One of the most stunning aspects of the financial markets in 2019 is the U-turn in monetary policy across the world’s leading central banks.

The Federal Reserve started the trend on 4 January when chair Jay Powell strongly hinted that the American central bank’s previously metronomic, quarterly increases in headline borrowing costs would come to end this year and that the sterilisation of quantitative easing (QE) would stop in the autumn.

Powell and his colleagues on the Federal Open Markets Committee have since gone further and put interest rates reductions so clearly on the agenda that the debate has shifted on to how fast and how deep those cuts will go.

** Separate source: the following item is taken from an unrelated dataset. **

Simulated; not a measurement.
{"material": "Zr₂Cu on InP(001)", "family": "metallic compounds on III–V and II–VI semiconductors", "design": {"semiconductor": "InP", "face": "(001)", "contact": "Zr2Cu"}, "name": "Zr₂Cu on InP(001)", "semiconductor": "InP", "semiconductor_face": "(001)", "contact": "Zr2Cu", "contact_structure": "relaxed from COD 1524981", "contact_space_group": "I4/mmm", "spin": "none, so any magnetic order is left out", "terminating_element": null, "segregated_element": null, "method": "Periodic cells of alternating semiconductor and contact, each with two interfaces and its own orientation of the contact, which takes the strain. The learned potential PET-MAD chose each cell's endings and arrangement. Our DFT code then relaxed all but the semiconductor's middle in r²SCAN (PAW, 480 eV). A barrier joins r²SCAN's Fermi level to the bulk's HSE06 band edges through the electrostatic potential in that middle, with spin–orbit coupling in the valence edge. It and the interface energy are means of the cell's two interfaces. The interface energy is against the bulk semiconductor and the strained contact, whose strain energy is the learned potential's, at the chemical potentials given, and against the pure element for any added atoms. A relaxation has settled once its forces are under 0.12 eV/Å and the next step promises under 0.03 eV, or once they are under 0.35 eV/Å and two steps have gained under 0.03 eV.", "check_against_measurements": {"summary": "This method failed its comparison with measurements on such contacts. Against 47 published barriers of cleanly laid contacts on III–V crystals, nearly all pure metals and two on an antimony-covered face, it was 0.30 eV off (root mean square), and 0.19 eV too low on average. The difference between two contacts on one crystal was 0.22 eV off, which is worse than the 0.17 eV of predicting none, though the difference between two semiconductors under one metal did beat that. These compounds, the ordered alloys and interface energies are unchecked. So these values are this method's, and aren't known to be a real contact's.", "properties": {}}, "notes": ["every interface is clean and at 0 K; the search lets the outer 3 to 4 Å of each crystal mix, which for a reactive metal can take up most or all of the contact, as that may be only 11 Å thick", "the search is short and can miss the lowest arrangement, and the barriers have no image lowering or band bending", "the k-mesh is shifted to leave out the zone's centre, so states at a band's very edge aren't sampled; a negative barrier means that the Fermi level lies in the band, and its size is rough", "VASP supplied the band edges' small steps from the k-mesh to the true extrema, and the spin–orbit shift"], "caution": "Some of these results are doubtful; see the notes after them.", "electron_barrier_eV": 0.13, "hole_barrier_eV": 1.21, "hse06_band_gap_eV": 1.34, "interface_energy_J_per_m2": -1.43, "values_are": "means over the cells", "cells_without_a_result": 0, "barrier_standard_error_eV": 0.1, "barrier_standard_error_is": "from the 0.14 eV by which such a contact's cells usually scatter", "chemical_potentials_against_the_elements_eV": {"In": -0.38, "P": -0.38, "Zr": -0.1, "Cu": -0.2}, "cells": [{"contact_face": "(001)", "contact_strains_percent": [-3.3, -3.3], "area_angstrom2": 87.1, "formula": "Cu18In40P48Zr52", "electron_barrier_eV": 0.14, "hole_barrier_eV": 1.19, "interface_energy_J_per_m2": -1.7, "k_mesh": [4, 4, 1], "largest_force_eV_per_angstrom": 0.057, "relaxation_settled": true, "thickest_mixed_layer_angstrom": 3.7, "contact_atoms": 70, "contact_atoms_over_3.6_angstrom_from_the_semiconductors": 29, "structure_from_the_learned_potential": {"lattice_angstrom": [[4.174, 8.349, 0.0], [-8.349, 4.174, 0.0], [0.932, -2.96, 40.328]], "species": ["Zr", "Zr", "Zr", "Zr", "Zr", "Zr", "Zr", "Zr", "Zr", "P", "P", "P", "P", "Zr", "Zr", "Zr", "P", "Zr", "Zr", "Zr", "Zr", "P", "P", "In", "In", "In", "Zr", "In", "In", "P", "P", "P", "P", "P", "In", "In", "In", "In", "In", "P", "P", "P", "P", "P", "In", "In", "In", "In", "In", "P", "P", "P", "P", "P", "In", "In", "In", "In", "In", "P", "P", "P", "P", "P", "In", "In", "In", "In", "In", "P", "P", "P", "P", "P", "In", "In", "In", "In", "In", "P", "P", "P", "P", "P", "In", "In", "In", "In", "In", "P", "P", "P", "P", "P", "In", "In", "In", "Zr", "P", "In", "Zr", "In", "Zr", "P", "Zr", "Zr", "Zr", "Zr", "Zr", "P", "P", "P", "P", "Zr", "Zr", "Zr", "Zr", "Zr", "Zr", "Zr", "Zr", "Zr", "Cu", "Cu", "Cu", "Cu", "Cu", "Cu", "Cu", "Cu", "Cu", "Zr", "Zr", "Zr", "Zr", "Zr", "Zr", "Zr", "Zr", "Zr", "Zr", "Zr", "Zr", "Zr", "Zr", "Zr", "Zr", "Zr", "Zr", "Cu", "Cu", "Cu", "Cu", "Cu", "Cu", "Cu", "Cu", "Cu"], "cartesian_positions_angstrom": [[-4.433, 10.644, -15.935], [-7.272, 5.096, -15.92], [1.202, 7.91, -15.874], [-4.404, 3.629, -15.538], [-1.689, 2.365, -15.614], [-1.576, 9.22, -15.508], [-0.308, 5.104, -15.248], [-5.943, 7.871, -15.339], [-3.09, 6.516, -15.1], [3.264, 8.551, -14.294], [-5.454, 5.554, -14.103], [-3.792, 8.939, -14.05], [-0.402, 7.401, -13.883], [-2.624, 11.431, -13.385], [2.332, 6.406, -13.202], [0.859, 9.616, -13.132], [1.004, 4.319, -13.042], [0.321, 1.952, -12.86], [-3.366, 4.474, -12.731], [-5.039, 7.498, -12.2], [-2.054, 8.252, -12.1], [-5.81, 4.99, -11.811], [-4.06, 9.937, -11.484], [-0.874, 10.705, -10.77], [-1.919, 2.284, -10.527], [1.127, 6.435, -10.47], [-4.302, 12.209, -10.492], [-1.893, 5.99, -10.318], [-7.13, 6.463, -9.899], [-2.03, 8.415, -9.181], [-6.33, 4.055, -8.909], [2.115, 8.456, -8.857], [2.087, 4.42, -8.929], [-2.068, 4.094, -8.702], [-0.11, 8.376, -7.48], [-4.218, 4.192, -7.33], [-4.072, 8.36, -7.584], [-0.015, -0.071, -7.229], [0.058, 4.226, -7.288], [-4.192, 2.069, -5.924], [-4.182, 6.328, -5.965], [-4.17, 10.325, -5.903], [0.016, 2.078, -5.894], [0.007, 6.344, -5.91], [2.087, 6.262, -4.428], [-2.087, 2.087, -4.428], [-2.087, 6.262, -4.428], [-2.087, 10.436, -4.428], [-6.262, 6.262, -4.428], [2.087, 8.349, -2.952], [-2.087, 4.174, -2.952], [-2.087, 8.349, -2.952], [-6.262, 4.174, -2.952], [2.087, 4.174, -2.952], [-4.174, 8.349, -1.476], [0.0, 0.0, -1.476], [0.0, 4.174, -1.476], [0.0, 8.349, -1.476], [-4.174, 4.174, -1.476], [-4.174, 10.436, 0.0], [0.0, 2.087, 0.0], [0.0, 6.262, 0.0], [-4.174, 2.087, 0.0], [-4.174, 6.262, 0.0], [-2.087, 6.262, 1.476], [-2.087, 10.436, 1.476], [-6.262, 6.262, 1.476], [2.087, 6.262, 1.476], [-2.087, 2.087, 1.476], [-2.087, 8.349, 2.952], [-6.262, 4.174, 2.952], [2.087, 4.174, 2.952], [2.087, 8.349, 2.952], [-2.087, 4.174, 2.952], [0.0, 4.174, 4.428], [0.0, 8.349, 4.428], [-4.174, 4.174, 4.428], [-4.174, 8.349, 4.428], [0.0, 0.0, 4.428], [-0.107, 6.257, 5.916], [-4.139, 2.099, 5.945], [-4.094, 6.266, 5.913], [-4.163, 10.428, 5.896], [-0.006, 2.09, 5.917], [-6.207, 6.158, 7.269], [2.046, 6.269, 7.242], [-2.054, 2.158, 7.471], [-2.125, 6.278, 7.56], [-2.081, 10.354, 7.388], [2.085, 8.27, 8.774], [1.914, 4.097, 8.796], [-6.195, 4.159, 8.881], [-2.262, 8.427, 9.07], [-1.988, 4.204, 9.126], [-4.198, 11.751, 10.177], [0.001, 8.551, 10.261], [-4.294, 3.316, 10.615], [0.206, 4.81, 10.571], [-5.318, 8.229, 10.657], [-3.253, 6.07, 10.952], [-6.526, 5.928, 10.889], [-1.059, 2.26, 11.719], [-2.952, 9.096, 11.806], [1.29, 6.934, 12.245], [0.45, 9.624, 12.982], [3.84, 7.817, 13.027], [2.17, 4.465, 13.04], [-1.158, 6.317, 13.071], [-4.864, 4.839, 13.29], [-7.269, 6.078, 13.671], [-2.032, 10.736, 13.743], [-3.669, 7.476, 13.811], [-2.391, 3.711, 13.846], [1.324, 7.06, 15.004], [-1.407, 1.485, 15.208], [-1.496, 8.456, 15.252], [-4.209, 9.785, 15.253], [-0.062, 4.19, 15.238], [-4.236, 2.827, 15.63], [-7.016, 4.202, 15.629], [-2.819, 5.657, 15.662], [-5.619, 6.993, 15.661], [-0.5, 6.414, 17.051], [1.982, 5.17, 17.042], [-3.479, 7.909, 17.253], [-1.986, 3.456, 17.23], [0.496, 2.206, 17.21], [-4.932, 4.931, 17.36], [0.715, 8.885, 17.068], [3.208, 7.617, 17.06], [-2.261, 10.331, 17.258], [1.339, 7.013, 19.068], [-4.291, 9.833, 19.014], [-1.391, 8.363, 18.958], [-0.014, 4.296, 18.879], [-5.627, 7.058, 18.971], [-2.794, 5.643, 18.943], [-1.47, 1.374, 18.878], [-7.057, 4.218, 18.964], [-4.223, 2.789, 18.913], [-0.781, 6.239, 21.262], [1.983, 4.862, 21.214], [-3.524, 7.656, 21.177], [-2.126, 3.506, 21.079], [0.594, 2.164, 21.143], [-4.905, 4.899, 21.215], [0.677, 9.171, 21.227], [3.432, 7.801, 21.269], [-2.082, 10.511, 21.15], [-2.774, 5.306, 23.066], [-0.242, 4.068, 23.069], [-5.796, 6.807, 23.006], [-3.962, 2.945, 23.087], [-1.422, 1.676, 23.127], [-7.025, 4.457, 23.026], [-1.259, 8.321, 22.903], [1.283, 7.064, 22.854], [-4.23, 9.854, 22.69]]}, "structure_relaxed_in_r2scan": {"lattice_angstrom": [[4.174, 8.349, 0.0], [-8.349, 4.174, 0.0], [0.886, -2.968, 40.327]], "species": ["Zr", "Zr", "Zr", "Zr", "Zr", "Zr", "Zr", "Zr", "Zr", "P", "P", "P", "P", "Zr", "Zr", "Zr", "P", "Zr", "Zr", "Zr", "Zr", "P", "P", "In", "In", "In", "Zr", "In", "In", "P", "P", "P", "P", "P", "In", "In", "In", "In", "In", "P", "P", "P", "P", "P", "In", "In", "In", "In", "In", "P", "P", "P", "P", "P", "In", "In", "In", "In", "In", "P", "P", "P", "P", "P", "In", "In", "In", "In", "In", "P", "P", "P", "P", "P", "In", "In", "In", "In", "In", "P", "P", "P", "P", "P", "In", "In", "In", "In", "In", "P", "P", "P", "P", "P", "In", "In", "In", "Zr", "P", "In", "Zr", "In", "Zr", "P", "Zr", "Zr", "Zr", "Zr", "Zr", "P", "P", "P", "P", "Zr", "Zr", "Zr", "Zr", "Zr", "Zr", "Zr", "Zr", "Zr", "Cu", "Cu", "Cu", "Cu", "Cu", "Cu", "Cu", "Cu", "Cu", "Zr", "Zr", "Zr", "Zr", "Zr", "Zr", "Zr", "Zr", "Zr", "Zr", "Zr", "Zr", "Zr", "Zr", "Zr", "Zr", "Zr", "Zr", "Cu", "Cu", "Cu", "Cu", "Cu", "Cu", "Cu", "Cu", "Cu"], "cartesian_positions_angstrom": [[-4.354, 10.642, -15.936], [-7.189, 5.123, -15.907], [1.245, 7.878, -15.818], [-4.329, 3.613, -15.429], [-1.624, 2.338, -15.549], [-1.5, 9.224, -15.473], [-0.336, 5.069, -15.034], [-5.962, 7.902, -15.193], [-3.078, 6.536, -15.016], [3.371, 8.513, -14.287], [-5.447, 5.558, -14.012], [-3.736, 8.951, -14.015], [-0.381, 7.404, -13.868], [-2.546, 11.4, -13.358], [2.499, 6.359, -13.17], [0.924, 9.586, -13.05], [1.016, 4.383, -12.831], [0.33, 1.982, -12.833], [-3.357, 4.516, -12.624], [-5.024, 7.524, -12.074], [-1.981, 8.232, -12.03], [-5.845, 5.02, -11.783], [-3.967, 9.912, -11.423], [-0.85, 10.647, -10.698], [-1.898, 2.374, -10.554], [0.766, 7.038, -10.866], [-4.525, 12.233, -10.602], [-2.076, 6.072, -10.205], [-7.139, 6.324, -9.749], [-2.075, 8.476, -9.076], [-6.343, 3.924, -8.918], [2.067, 8.444, -8.836], [2.083, 4.403, -9.117], [-2.077, 4.111, -8.672], [-0.132, 8.376, -7.43], [-4.264, 4.194, -7.331], [-4.196, 8.369, -7.607], [-0.03, -0.124, -7.251], [0.124, 4.222, -7.374], [-4.192, 2.08, -5.897], [-4.185, 6.335, -5.953], [-4.186, 10.306, -5.878], [0.02, 2.075, -5.92], [0.013, 6.305, -5.911], [2.087, 6.262, -4.428], [-2.087, 2.087, -4.428], [-2.087, 6.262, -4.428], [-2.087, 10.436, -4.428], [-6.262, 6.262, -4.428], [2.087, 8.349, -2.952], [-2.087, 4.174, -2.952], [-2.087, 8.349, -2.952], [-6.262, 4.174, -2.952], [2.087, 4.174, -2.952], [-4.174, 8.349, -1.476], [0.0, 0.0, -1.476], [0.0, 4.174, -1.476], [0.0, 8.349, -1.476], [-4.174, 4.174, -1.476], [-4.174, 10.436, 0.0], [0.0, 2.087, 0.0], [0.0, 6.262, 0.0], [-4.174, 2.087, 0.0], [-4.174, 6.262, 0.0], [-2.087, 6.262, 1.476], [-2.087, 10.436, 1.476], [-6.262, 6.262, 1.476], [2.087, 6.262, 1.476], [-2.087, 2.087, 1.476], [-2.087, 8.349, 2.952], [-6.262, 4.174, 2.952], [2.087, 4.174, 2.952], [2.087, 8.349, 2.952], [-2.087, 4.174, 2.952], [0.0, 4.174, 4.428], [0.0, 8.349, 4.428], [-4.174, 4.174, 4.428], [-4.174, 8.349, 4.428], [0.0, 0.0, 4.428], [-0.09, 6.26, 5.889], [-4.167, 2.099, 5.932], [-4.131, 6.262, 5.907], [-4.16, 10.439, 5.878], [-0.033, 2.089, 5.921], [-6.245, 6.191, 7.297], [2.047, 6.325, 7.239], [-2.094, 2.135, 7.477], [-2.108, 6.283, 7.509], [-2.096, 10.352, 7.396], [1.966, 8.288, 8.807], [1.91, 4.178, 8.741], [-6.242, 4.156, 8.878], [-2.343, 8.4, 9.015], [-1.944, 4.214, 9.069], [-4.29, 11.805, 10.15], [-0.156, 8.335, 10.33], [-4.408, 3.224, 10.689], [0.193, 4.747, 10.562], [-5.356, 8.204, 10.627], [-3.104, 5.933, 10.845], [-6.481, 5.863, 10.93], [-1.019, 2.24, 11.746], [-2.964, 9.034, 11.78], [1.392, 6.951, 12.331], [0.504, 9.572, 12.967], [3.924, 7.803, 12.999], [2.219, 4.499, 13.055], [-1.112, 6.325, 13.011], [-4.824, 4.872, 13.267], [-7.226, 6.065, 13.665], [-1.995, 10.737, 13.704], [-3.634, 7.462, 13.793], [-2.37, 3.719, 13.834], [1.328, 7.053, 15.038], [-1.351, 1.487, 15.159], [-1.495, 8.481, 15.217], [-4.148, 9.782, 15.22], [-0.049, 4.154, 15.169], [-4.19, 2.814, 15.622], [-6.973, 4.186, 15.637], [-2.774, 5.674, 15.662], [-5.6, 7.023, 15.671], [-0.504, 6.406, 17.045], [1.992, 5.161, 17.024], [-3.451, 7.882, 17.247], [-1.986, 3.483, 17.229], [0.532, 2.2, 17.205], [-4.87, 4.915, 17.314], [0.72, 8.882, 17.068], [3.236, 7.61, 17.055], [-2.215, 10.321, 17.255], [1.342, 7.012, 19.107], [-4.284, 9.809, 19.024], [-1.385, 8.354, 19.004], [0.01, 4.31, 18.883], [-5.594, 7.029, 18.981], [-2.79, 5.645, 18.98], [-1.459, 1.37, 18.873], [-7.018, 4.209, 18.956], [-4.216, 2.803, 18.927], [-0.785, 6.236, 21.333], [1.986, 4.848, 21.257], [-3.535, 7.666, 21.228], [-2.106, 3.509, 21.108], [0.622, 2.154, 21.14], [-4.908, 4.884, 21.297], [0.688, 9.197, 21.266], [3.464, 7.812, 21.258], [-2.096, 10.501, 21.167], [-2.787, 5.272, 23.129], [-0.214, 4.0, 23.143], [-5.872, 6.782, 23.131], [-3.938, 2.913, 23.164], [-1.399, 1.623, 23.197], [-7.096, 4.497, 23.123], [-1.196, 8.35, 22.972], [1.369, 7.111, 22.904], [-4.268, 9.903, 22.746]]}}, {"contact_face":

Even if it does not cut rates today (25 July) the European Central Bank (ECB) is expected to lay the groundwork for reductions in its headline deposit and refinancing rates, as well as possibly a resumption of its QE scheme, barely eight months after ECB chief Mario Draghi had announced a halt.

Financial markets currently seem happy with the prospect of this largesse. Bond markets are rallying because more QE will mean more price-insensitive buying of fixed-income instruments by central banks.

This will also likely serve to drive down yields on future issuance and make the yields available on currently-traded paper look more attractive on a relative basis.

Equity markets are rallying because lower returns on cash and falling bond yields may revive the ‘There Is No Alternative (TINA)’ argument for stocks, or in other words the offerings from bonds and other assets are so paltry, equities are the only option, especially for those investors who are hungrily seeking income.

Yet perhaps people need to ask themselves why central banks are returning to their bags of monetary policy tricks and what potential risks lie ahead, as well as the rewards that may be accrued.

About turn

According to the website cbrates.com we have had over 40 central bank rate cuts this year – with Russia, Korea, South Africa, India, Australia and New Zealand leading the way – against just 10 increases, with Norway the most prominent exponent of tighter monetary policy.

That compares to 89 increases and 47 cuts last year so the tide has turned, especially as the Fed, ECB and also Turkey have set out their stall when it comes to plans for cutting the cost of borrowing.

Perhaps markets could have seen this coming. After all, we have been here before. A succession of central banks in developed markets – Australia, Canada, Israel, New Zealand and Sweden, as well as the EU – all raised interest rates at the start of this decade. Each nation’s central bank had to quickly back-pedal and New Zealand even had another go at normalising policy without success in 2014-15.

The sextet of central banks quickly changed their minds as their currencies and borrowing costs for consumers and corporates (and governments) crimped spending, with the result that their economies slowed. It simply proved harder to move away from record-low interest rates than they had thought and central bankers have apparently come up against the same problem again in 2019.

Caught in a trap

If anything, it could be even harder to normalise interest rates now than seven or eight years ago, because global indebtedness is so much higher and no-one seems to want a strong currency (which may be why gold is back on the march).

The irony is that borrowing is higher because central banks have encouraged it, with lower interest rates and QE.

According to the Institute of International Finance (IIF), global debt ended the second quarter 2019 at $246tn, or 320% of GDP. The good news is this is $2tn below the Q1 2018 peak in monetary terms but it matches the all-time high of Q3 2016 as a percentage of GDP.

The bad news is that global debt is now some 40% higher than when the Great Financial Crisis began. The world simply cannot afford interest rates to match those seen between 2006 and 2008, when they peaked at 5.25% in the US and UK and 4.25% in the EU.

This raises the spectre of a Japan-style debt trap, to match the one that has devilled the Bank of Japan since 1989 – and remember that the Nikkei 225 still trades some 45% below the all-time high it reached right at the end of the 1980s, even after three decades of zero or negative interest rates and umpteen rounds of QE.

This suggests that Abraham Lincoln may have been on to something when he asserted that ‘You cannot bring about prosperity by discouraging thrift’.

Japan’s experience hints that interest rates in the West go a lot lower for a lot longer than we expect as central banks strive to conjure up growth and inflation by trying to encourage governments, consumers and companies to borrow and spend.